Jeff Meyer Helps Create Piano From Historic Trees

It started in the year 2000, when Jeff Meyer had an idea that he wanted to build a piano by using wood fallen from historic trees. This dream has allied music, history and environmentalism and is now a reality.

Jeff Meyer, from Jacksonville, Florida, founded the American Forests Historic Tree Project, which works to educate citizens of the importance of trees. The project also sells the offspring of trees that have historical backgrounds.

Meyer has saved offspring of trees connected to Johnny Appleseed, George Washington, Ray Charles and other historical figures. He has used the wood to make items such as guitars and gavels. Meyer has also planted trees at Capitol Hill in the United States, at the Russian White House, and other notable locations around the wold.

So there is no doubt that Meyer is a tree expert, but he didn't know much about pianos, but he really wanted to have a grand piano built from some of his historic trees, so he contacted Steinway & Sons, the universally renowned piano makers to create the masterpiece.

The unique 9-foot concert grand piano was built by Steinway using more than 20 types of wood from trees Meyer chose from around Walden Pond, the Massachusetts retreat of renowned conservationist and author Henry David Thoreau that served as inspiration for most of his works. Jeff Meyer doesn't use live wood from any tree, instead he uses what he calls "hangers", which are branches and pieces of wood that fall to the ground or get stuck up in the branches of the trees.

All of the wood was collected by Meyer himself and brought back to Jacksonville, Florida, where he prepared it for the trip to the Steinway company headquarters in New York for the piano to be built by craftsman Silas Kopf.

Kopf crafted the piano according to strict Steinway & Son specifications and used mostly American black walnut blended with all sorts of wood from ash to chestnut. The outside of the piano is decorated with handcrafted artwork that portrays the nature and wildlife that inspired Thoreau during his lifetime.

Across the upper rim of the piano is etched a quote from Thoreau: "I went to the woods because I wished to live deliberately, to front only the essential facts of life, and see if I could not learn what it had to teach, and not, when I came to die, discover that I had not lived."
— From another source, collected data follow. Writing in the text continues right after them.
DFT results

r2SCAN's bands fitted to HSE06's (with spin-orbit coupling) predicts that Na₂ZnS₂ in No. 72 has a band gap of the bands used, in HSE06 with spin-orbit coupling of 3.48 eV.
r2SCAN's bands fitted to HSE06's (with spin-orbit coupling) predicts that BaLaCuS3 in Pnma has a band gap of the bands used, in HSE06 with spin-orbit coupling of 1.92 eV.
r2SCAN's bands fitted to HSE06's (with spin-orbit coupling) predicts that Cd4TeSe3 in I-42m (temperature: 300, bands: hse06, carriers: electrons, doping: 19) has a band gap of the bands used, in HSE06 with spin-orbit coupling of 1.30 eV.
r2SCAN's bands fitted to HSE06's (with spin-orbit coupling) gives Zn₂PbSiAs₄ in No. 82 (temperature: 900, bands: hse06, carriers: holes, doping: 19) a band gap of the bands used, in HSE06 with spin-orbit coupling of 0.59 eV.
r2SCAN's bands fitted to HSE06's (with spin-orbit coupling) predicts that BaSn₃S₄ in No. 6 has a band gap of the bands used, in HSE06 with spin-orbit coupling of 1.20 eV.
r2SCAN's bands fitted to HSE06's (with spin-orbit coupling) predicts that spinel Mg₂GeO₄ has a band gap of the bands used, in HSE06 with spin-orbit coupling of 5.26 eV.
r2SCAN's bands fitted to HSE06's (with spin-orbit coupling) predicts that Ca₂SiSe₄ in No. 62 has a band gap of the bands used, in HSE06 with spin-orbit coupling of 3.42 eV.
r2SCAN's bands fitted to HSE06's (with spin-orbit coupling) gives GaAlAsP in R3m a band gap of the bands used, in HSE06 with spin-orbit coupling of 1.96 eV.
r2SCAN's bands fitted to HSE06's (with spin-orbit coupling) predicts that chalcopyrite MgSiAs₂ has a band gap of the bands used, in HSE06 with spin-orbit coupling of 1.77 eV.
r2SCAN's bands fitted to HSE06's (with spin-orbit coupling) predicts that Na2AgSb in Cmcm has a band gap of the bands used, in HSE06 with spin-orbit coupling of 1.01 eV.
r2SCAN's bands fitted to HSE06's (with spin-orbit coupling) predicts that HgZn₂Se₃ in No. 9 has a band gap of the bands used, in HSE06 with spin-orbit coupling of 1.27 eV.
r2SCAN's bands fitted to HSE06's (with spin-orbit coupling) gives CdInSbTe in No. 160 a band gap of the bands used, in HSE06 with spin-orbit coupling of 0.55 eV.
r2SCAN's bands fitted to HSE06's (with spin-orbit coupling) gives Ba₁₁(CN₂)₂N₆ in No. 34 (temperature: 900, bands: hse06, carriers: holes, doping: 19) a band gap of the bands used, in HSE06 with spin-orbit coupling of 1.18 eV.
r2SCAN's bands fitted to HSE06's (with spin-orbit coupling) gives LiGe3SbTe5 in R3m a band gap of the bands used, in HSE06 with spin-orbit coupling of 0.41 eV.
r2SCAN's bands fitted to HSE06's (with spin-orbit coupling) gives Cd₄ZnTe₅ in No. 82 (temperature: 900, bands: hse06, carriers: electrons, doping: 19) a band gap of the bands used, in HSE06 with spin-orbit coupling of 1.39 eV.
r2SCAN's bands fitted to HSE06's (with spin-orbit coupling) gives KBaPSe₄ in No. 62 a band gap of the bands used, in HSE06 with spin-orbit coupling of 2.04 eV.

Compound, Space group, Case, Functional, Result
Ca6HfSe5S3, Fmm2, -, DFT-HSE06, calculated band gap 2.94 eV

So far, the piano has been displayed in Steinway Hall and was used at an October show at New York's Lincoln Center where performers included Billy Joel, Barbara Nissman, and Don Henley, who is best known as the former lead singer of The Eagles, but is also founder of the Walden Woods Project.

The piano was played by Elton John on March 23, 2007, and by Bruce Hornsby on April 24th of the same year. However, Jeff Meyer still hasn't seen the piano in person. He told the Florida Times-Union newspaper: "I've never seen it completely finished," he said. "I've never sat down and played middle C." He did plan on attending the October 2007 event at the Lincoln Center and have the opportunity to see the piano in action at the event.

After the concert, the piano will be auctioned by Christie's as a fundraiser for the Walden Woods Project and American Forests. The opening bid for the piano is at $500,000 but is expected to go much higher, over $1 million.

But it's the piano that is expected to take center stage. The opening bid is $500,000 and some appraisers believe it could quickly top $1 million.